Friday, November 21, 2014

How did I get here?

   I'm not really sure where to begin with this post. I got accepted to do a DTS with YWAM two days ago. That was the last confirmation I needed that this is definitely something God wants me to do.

   So, how'd I get here? Well... To be perfectly honest, going onto the mission field was never in my thoughts. I admired other people who went, but I myself had no desire to go on a mission trip or the mission field.

   Our youth pastor, Wade, announced in January 2014 that there would be a mission trip to Ecuador at some point during the summer. I knew as soon as he mentioned it that I was supposed to go. I got my parent's okay, and got accepted to be apart of the Ecuador Mission Team 2014.

   The Ecuador trip was very eye-opening and life-changing.
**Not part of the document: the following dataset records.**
# Properties predicted by machine learning (not simulated directly)

crystal & space group & system & method & remark & result \\
\hline
tetragonal P4 Si1 Sn1 Zn2 & I-4 & missing P atom (v_P) & ML-DD-RSH-CAM & further charges may be stable & charge-state transition level (0/1-) referenced to the VBM 1.32 eV \\
Y8Fe4Ti4SiAs3N12 & P4mm & - & ML-r²SCAN & - & rigidity modulus 87 GPa \\
(100) tetragonal Ge1 S2 surface & P4_2/ncm & - & ML-r²SCAN & - & E_vac − E_VBM 6.31 eV \\
Cu3MoPd8 & P42/mcm & (101) surface & ML-RPBE & - & CO adsorption energy (RPBE) -1.44 eV \\
FeCoRh4 & P4/mmm & - & ML-r²SCAN & - & Drude plasma energy ħΩ_p 5.55 eV \\
amorphous Ga92H8 oxynitride with 5% N & - & - & ML-r2SCAN with HSE06's shift & a learned potential made the glass; this method failed a lab check & predicted band gap energy by the Tauc method 3.32 eV \\
tetragonal Au7 Ga8 Te1 Zn8 & P-42m & - & ML-r²SCAN & - & B_0 91 GPa \\
K(110) on LiYF4(112) (scheelite structure) & - & - & ML-r2SCAN+rVV10 with HSE06 band edges & - & φ_Bn 1.91 eV \\
YHf2Ni9 & R-3m & (0001) surface & ML-r²SCAN & - & work function φ 3.65 eV \\
PtZn contact on CdSe(000-1) & - & - & ML-r2SCAN with HSE06 band edges & this method failed a lab check & φ_Bn 0.06 eV \\
orthorhombic H3 P1 Si6 & Cmc2_1 & - & ML-HSEsol & - & ε(0) 8.2 \\
hexagonal In2 P2 Sr1 & P6_3/mmc & - & ML-r2SCAN+rVV10 & - & B_0 59 GPa \\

At the ML-r2SCAN+U level, Sr6FeTi3O14 (P4mm) shows an isochoric specific heat at 298 K of 0.520 J/(g K).
At the ML-r2SCAN+rVV10 level, C6H4Cl2N2NiS (Pmma) shows an isochoric specific heat at 298 K of 0.758 J/(g K).
According to ML-r2SCAN meta-GGA, EuSbO4 (I41/amd) has an isochoric specific heat at 298 K of 0.346 J/(g K).
At the ML-r2SCAN meta-GGA level, Sc4In3BiSe3S9 (P-3) shows an isochoric specific heat at 298 K of 0.367 J/(g K).
At the ML-r2SCAN meta-GGA level, LaHf2F11 (P4122) shows an isochoric specific heat at 298 K of 0.424 J/(g K).
According to ML-r2SCAN meta-GGA, SrCaGe3N6 (P4/nmm) has an isochoric specific heat at 298 K of 0.467 J/(g K).
At the ML-r2SCAN meta-GGA level, Li5Ga2As4 (Cmce) shows an isochoric specific heat at 298 K of 0.526 J/(g K).
At the ML-r2SCAN meta-GGA level, Eu7Br2F12 (Cc) shows an isochoric specific heat at 298 K of 0.335 J/(g K).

SrFe2(SeO3)4 (P2/m) was studied in ML-r2SCAN+U shifted to the HSE06 gap, where its index of refraction at 589 nm equals 2.00.
Within ML-r2SCAN+rVV10 shifted to the HSE06 gap, BiHBrCl (No. 186) is found to have an index of refraction at 589 nm of 2.41.
Within ML-r2SCAN shifted to the HSE06 gap, BiWO4Br (No. 2) is found to have an index of refraction at 589 nm of 2.22.
C11H10AgBr3O3 (P2/c) was studied in ML-r2SCAN+rVV10 shifted to the HSE06 gap, where its index of refraction at 589 nm equals 1.86.
Within ML-r2SCAN+rVV10 shifted to the HSE06 gap, BaUCl6 (Cc) is found to have an index of refraction at 589 nm of 1.76.
Within ML-r2SCAN shifted to the HSE06 gap, AlZrTaO6 (P-31c) is found to have an index of refraction at 589 nm of 2.12.
Within ML-r2SCAN+rVV10 shifted to the HSE06 gap, Ga8Te12S3 (No. 1) is found to have an index of refraction at 589 nm of 3.78.
LaMo2H11 (No. 72) was studied in ML-r2SCAN+U shifted to the HSE06 gap, where its index of refraction at 589 nm equals 2.82.
Hg3HfTe2F6 (P-3m1) was studied in ML-r2SCAN+rVV10 shifted to the HSE06 gap, where its index of refraction at 589 nm equals 2.36.
Within ML-r2SCAN shifted to the HSE06 gap, Ac2WO6 (No. 13) is found to have an index of refraction at 589 nm of 2.13.
KSr2Co2F9 (R3m) was studied in ML-r2SCAN+U shifted to the HSE06 gap, where its index of refraction at 589 nm equals 1.51.
scandium fluoride (ScF3) (No. 15) was studied in ML-r2SCAN shifted to the HSE06 gap, where its index of refraction at 589 nm equals 1.43.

We did many things while we were in Ecuador, but I think of the biggest things for a lot of us was our time in the jungle.

Part of the Ecuador Team with some of the kids from the jungle.
   While we were in jungle, we were there to serve. We were going to put on a children's outreach and also help build a church that they are trying to start. The kids in the jungle didn't care who you were, what you looked like, or why you were there.... They just flocked to us and wanted us to love on them.

   Seeing kids who were so happy with so little was definitely one thing that hit me. In the USA, kids aren't really content with anything anymore. We always want more... But we don't NEED more. These kids didn't really own anything, but they were still the happiest kids I have ever seen. Their eyes danced with excitement and love. It was amazing to see.

   While we were in the jungle playing with the kids and loving on them, I just felt God whisper, "You aren't going on the path you think you are. This. This is what I want you do. I want you to live a life of missions for my sake."

   I'd have to admit was stubborn. I had my whole life planned out and now God was just suddenly telling me that my life wasn't the way he wanted it to be? I wanted to get a degree in child-development. Start my own daycare. Get married and have kids. Then God tells me that that isn't what he wanted me to do? Yep.

   Well, I started praying that if this was really God telling me this that he would take away my dream and put the dream to live a life of missions there instead. Wanna know something? He did. Within the course of a few days, I realized that I no longer had the desire to get a degree in child-development. Instead, I wanted to go on the mission field and was EXCITED about it!

   After returning from Ecuador, I began to pray about what the next step was if it wasn't college. A lot of people suggested getting some required college classes out of the way. Then, someone reminded me about YWAM (Youth With A Mission). I began to look into it and pray about it. Finally, I decided to apply to do a DTS (Discipleship Training School). I was keeping an open mind about it and decided that if I got turned down, that God was just saying, "No, this one isn't for you. I have something better."

   But, I got accepted!

  So that's how I began this journey... I can't wait to see where God takes me!